There is something which manages game state and things like the gossip network, merchant network, and major world events. This something is almost certainly written in some form of Lisp; I’d prefer Clojure but I don’t think it’s performant enough so probably Common Lisp. This means that it has inevitable pauses for garbage collection. Underneath this is a database which handles persistent storage of game state, which is probably an SQL database and quite likely SQLite.

The initial idea of The Great Game is that it is a single player game, but it actually doesn’t need to be and it would be quite possible for one server to support multiple clients, each being used by a different player.

The server/planner decides what each actor does, models what each character knows, plans and records all actions and transactions. It plans speech acts, and handles conversations which happen off screen, but hands speech texts over to the client/performer layer for actual performance.

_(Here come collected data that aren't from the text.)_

* Ge4 Li3 Mo1 Nb3 Ru4 [R3m, rhombohedral], temperature: 300: r2SCAN meta-GGA lattice thermal conductivity along c at 300 K by the Boltzmann equation in r2SCAN 15.25 W/(m K), rise in the lattice thermal conductivity in r2SCAN at 300 K with one isotope of each element 10.0 %
* B2 Mo1 S4 [R-3m, rhombohedral]: r2SCAN+rVV10 volume 15.6 Å³/atom
* N2 Ti1 Zr1 [I4_1/amd, tetragonal], (001) slab: r2SCAN meta-GGA work function 2.33 eV
* F2 Ni4 O8 P1 V1 [P2_1/c, monoclinic]: r2SCAN+U (remark: the magnetic order is undecided) largest atomic moment 1.72 μB, magnetisation 0.00 T, lead of parallel spins over the best other order -6 meV per magnetic atom
* C5 Ge1 Si4 [Imm2, orthorhombic]: DD-RSH-CAM with spin-orbit coupling calculated band gap 2.37 eV
* Ca2GeS4 [Pnma]: G₀W₀@r2SCAN, with spin-orbit coupling where it matters, at 300 K density-of-states mass of the holes by G0W0 1.99 mₑ
* Cu1 Pd2 Sn4 [R-3m, rhombohedral]: r2SCAN meta-GGA bulk modulus 93 GPa
* Ba1 N3 Y1 Zr1 [C2/c, monoclinic]: HSEsol formation energy -1.60 eV/atom
* Ru1 Si1 V2 [Ama2, orthorhombic]: isotropic Eliashberg theory in PBEsol superconducting temperature by isotropic Eliashberg theory 0.3 K
* MgGa2SiAs4 [I-4], wavelength: 670, thickness: 2500, diameter: 30, bias: 5, gap: HSE06, bands: semilocal: a photodiode's simulation (drift-diffusion, with HSE06's gap and AMSET on r2SCAN's bands) photodiode bandwidth 22.12 GHz, quantum efficiency at 670 nm 100 %, bandwidth-efficiency product 22.11 GHz, saturation current density 2026.0 A/cm²
* Ga6 S4 Se5 [Pmmn, orthorhombic]: HSE06+D3 calculated band gap 1.83 eV
* Be1 Ge4 Ni7 [Pm, monoclinic]: r2SCAN meta-GGA volume 11.4 Å³/atom
* GeSbPSe [R3m]: r2SCAN+rVV10 net magnetic moment 0.00 μB/atom
* La2 Ni2 O12 Pb1 Ru2 Sr1 [P1, triclinic]: r2SCAN meta-GGA largest atomic moment 1.62 μB, magnetisation 0.00 T, lead of parallel spins over the best other order -21 meV per magnetic atom
* La3CdRh4O14 [C2], (20-1) surface: r2SCAN meta-GGA surface energy 1.15 J/m2
* In4ON3 [P-43m]: r2SCAN+rVV10 formation energy -0.40 eV/atom
* Sb4 Se3 [R-3m, rhombohedral]: rev-vdW-DF2 formation energy -0.18 eV/atom
* Mo2 O11 P2 [Cc, monoclinic]: r2SCAN+U formation energy -2.12 eV/atom
* B2 Ba2 Hg1 O6 [C2/c, monoclinic]: r2SCAN meta-GGA bulk modulus 27 GPa
* Ni7 O10 [P2/m, monoclinic]: r2SCAN+U shear modulus 76 GPa, Young's modulus 188 GPa
* C1 F7 N1 O1 [P1, triclinic]: r2SCAN+rVV10 formation energy -1.32 eV/atom
* Pb4 S7 [C2, monoclinic]: optB86b-vdW density 6.17 g/cm³, energy above competing phases 31 meV/atom
* Ag4 Sc1 [I4/m, tetragonal]: r2SCAN, at 300 K with vibrations volume at 300 K with vibrations by r2SCAN 18.03 Å³ per atom; vs experiment: volume = 17.58 Å³/atom (diffraction)
* TlBiTi2O6 [R3m]: DD-r2SCANH with spin-orbit coupling excess of the least direct gap over the band gap by DD-r2SCANH 0.02 eV
* In2S3 [I41/amd], temperature: 900, bands: hse06, carriers: holes, doping: 19: phonons at Γ and the response to a field (r2SCAN) static permittivity, as AMSET was given it 12.6, polar phonon's effective energy 36 meV
* Cu6 Te8 Ti1 W1 [F-43m, cubic]: r2SCAN meta-GGA volume 26.1 Å³/atom
* (NH4)2SiF6 [I4/m]: rev-vdW-DF2 volume 8.4 Å³/atom; vs experiment: (NH4)2SiF6 (P63mc): volume = 8.50 Å³/atom (290 K, diffraction)
* Ni5 O8 [C2/m, monoclinic]: r2SCAN+U calculated band gap 0.18 eV
* Ir2 Ni2 Rh1 [Cmcm, orthorhombic], (021) slab: r2SCAN meta-GGA surface energy 2.38 J/m2
* BaCd2As2 [I4/mmm]: HSEsol calculated least direct gap 0.54 eV, calculated band gap with spin-orbit coupling 0.25 eV, density 6.64 g/cm³, energy above competing phases 62 meV/atom; vs experiment: BaCd2As2 (CaAl2Si2-type trigonal, P-3m1): band gap = 0.4 eV (ceramic, four-probe electrical resistivity versus temperature); BaCd2As2 (P-3m1): band gap = 0.73 eV (powder, photoluminescence)
* HfPd2Ag3 [P4/nmm]: phonons alone in r2SCAN, at 300 K mean free path of electrons at 300 K in r2SCAN 13.4 nm
* titanium(IV) oxide [Pmmn, orthorhombic], carriers: both: PBEsol, with HSE06's band energies hole mobility from full matrix elements, along the best axis 39 cm²/(V s), weighted hole mobility, the mobility times the density-of-states mass to the power 3/2 120 cm²/(V s), momentum relaxation time of holes 17 fs, size of the Seebeck coefficient with 10¹⁸ holes per cm³, by that model 560 μV/K, acoustic phonons' share of the holes' resistance, to the nearest 5% 5 %, holes' density-of-states mass on HSE06's bands 2.66 mₑ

It also plans journeys as described in Pathmaking, but it doesn’t deal with movement within a polygon or with collision avoidance. It deals with fights which happen off screen, but not those that happen on screen.

What do I mean by the client?

There is something that renders an interesting and lively display of the part of the game world that the player can see from their current position. This display has to run without significant pauses — it’s not OK, for example, for all conversation to stop suddenly in a market place just because the server is garbage collecting.

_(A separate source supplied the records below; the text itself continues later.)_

Calculations on the (110) face of Bi1 Li1 Pd2 (space group P4/mmm) (9.7 Å thin film) with GGA-PBEsol yield a specific surface energy of 0.5 J m-2.
Calculations on the (110) surface of Mg2CdZnO4 (space group P4mm) (8.8 Å film) with GGA-PBE (remark: doubtful: it includes the strain energy of another functional's geometry) yield a specific surface energy of 0.6 J m-2.
With GGA-PBEsol, we obtain for the (010) face of ordered NbAs0.5P0.5 (space group Pc) (4.8 Å thin film) a specific surface energy of 2.0 J m-2.
With GGA-PBEsol, we obtain for the (100) surface of Ni2Ag3 (space group C2/m) (3.8 Å film) a specific surface energy of 1.5 J m-2.
With PBE+D3(BJ), we obtain for the (0001) face of Na3As-type Na3Sb (14.3 Å thin film) (remark: doubtful: it includes the strain energy of another functional's geometry) a specific surface energy of 0.4 J m-2.
With GGA-PBEsol, we obtain for the (11-20) face of hexagonal ZnS (3.8 Å thin film) (remark: doubtful: it includes the strain energy of another functional's geometry) a specific surface energy of 0.4 J m-2.
Calculations on the (001) face of B20 NiSi (space group P2_13) (8.9 Å thin film) with r²SCAN (remark: doubtful: it includes the strain energy of another functional's geometry) yield a specific surface energy of 0.9 J m-2.
Calculations on the (100) surface of ZrO2 (space group Pca21) (8.0 Å film) with GGA-PBEsol (remark: doubtful: it includes the strain energy of another functional's geometry) yield a specific surface energy of 1.4 J m-2. Experimentally, ZrO2 (monoclinic, P21/c) has a mean surface energy of 1.9 J/m² (surface enthalpy, derived from calorimetric data).
With MACE-MPA-0 (machine-learned potential), we obtain for the (10-10) face of dhcp Ag (9.9 Å thin film) a specific surface energy of 0.7 J m-2. Experiment gives Ag (Fm-3m) a mean surface energy of 1.14 J/m² (crystal-vapour).
With GGA-PBEsol, we obtain for the (010) face of Co1 Rh1 (space group Amm2) (5.5 Å thin film) a specific surface energy of 2.8 J m-2.
With LDA, we obtain for the (11-20) face of hexagonal CdTe (6.9 Å thin film) (remark: doubtful: it includes the strain energy of another functional's geometry) a specific surface energy of 0.3 J m-2.
With GGA-PBE, we obtain for the (110) face of Cd1 Cu2 (space group I4/mmm) (4.4 Å thin film) a specific surface energy of 0.9 J m-2.
Calculations on the (100) face of Re1 Si4 V1 (space group C2/m) (7.7 Å thin film) with GGA-PBEsol yield a specific surface energy of 2.6 J m-2.
Calculations on the (11-20) face of As4 Ga3 In2 Sb1 (space group R3m) (6.3 Å thin film) with GGA-PBEsol yield a specific surface energy of 0.6 J m-2.
With EAM (force field), we obtain for the (010) face of Ni1 Ti1 (space group P2_1/m) (6.0 Å thin film) a specific surface energy of 1.6 J m-2.
Calculations on the (100) face of Pd4 S1 (space group P-42_1c) (10.1 Å thin film) with GGA-PBE yield a specific surface energy of 1.4 J m-2.
Calculations on the (100) face of Sn (space group Imma) (11.5 Å thin film) with GGA-PBE yield a specific surface energy of 0.3 J m-2. Measurements on Sn (phase not stated) find a mean surface energy of 0.685 J/m² (at high temperature, zero creep).
Calculations on the (001) surface of rock-salt SrO (space group Fm-3m) (7.8 Å film) with LAK (remark: doubtful: it includes the strain energy of another functional's geometry) yield a specific surface energy of 0.7 J m-2.
Calculations on the (010) surface of PdAuSn8 (space group C222) (11.5 Å film) with GGA-PBEsol yield a specific surface energy of 0.5 J m-2.
Calculations on the (110) face of rutile SnO2 (space group P4_2/mnm) (10.2 Å thin film) with rigid-ion Morse (force field) yield a specific surface energy of 1.9 J m-2.
Calculations on the (010) face of Ge1 Mo1 Si1 (space group P2_1/m) (6.8 Å thin film) with GGA-PBEsol (remark: doubtful: it includes the strain energy of another functional's geometry) yield a specific surface energy of 2.2 J m-2.
Calculations on the (100) face of Bi2 In5 P3 (space group I-4m2) (8.8 Å thin film) with MACE-MPA-0 (machine-learned potential) yield a specific surface energy of 0.3 J m-2.
With WC, we obtain for the (001) face of rock-salt KF (5.4 Å thin film) (remark: doubtful: it includes the strain energy of another functional's geometry) a specific surface energy of 0.2 J m-2.
With GGA-PBEsol, we obtain for the (100) face of Ca1 Mn1 Zn2 (space group P4/nmm) (8.1 Å thin film) a specific surface energy of 0.3 J m-2.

The client is written in some high level game engine system, possibly Unreal Engine (although for ideological reasons I’d prefer an open source one).

The client/performer renders and animates everything the player character can see, and performs every sound the player character can hear. In doing this it is responsible for

  1. The rendering of landscape, vegetation, buildings, furniture, and everything else that is fixed within the visible scene;
  2. The animation of everything which moves within the visible scene, and, to facilitate this, detailed route planning and collision avoidance;
  3. The performance of all speech acts and gestures, all musical performance, and the playing of all foley sounds;
  4. Combat which happens in the field of view, including specifically all combat (including sparring) involving the player character. This means that the client/performer is the bit of the system which decides what blows are struck and whether they hit their targets, and consequently which character wins each fight. It reports this information back to the server.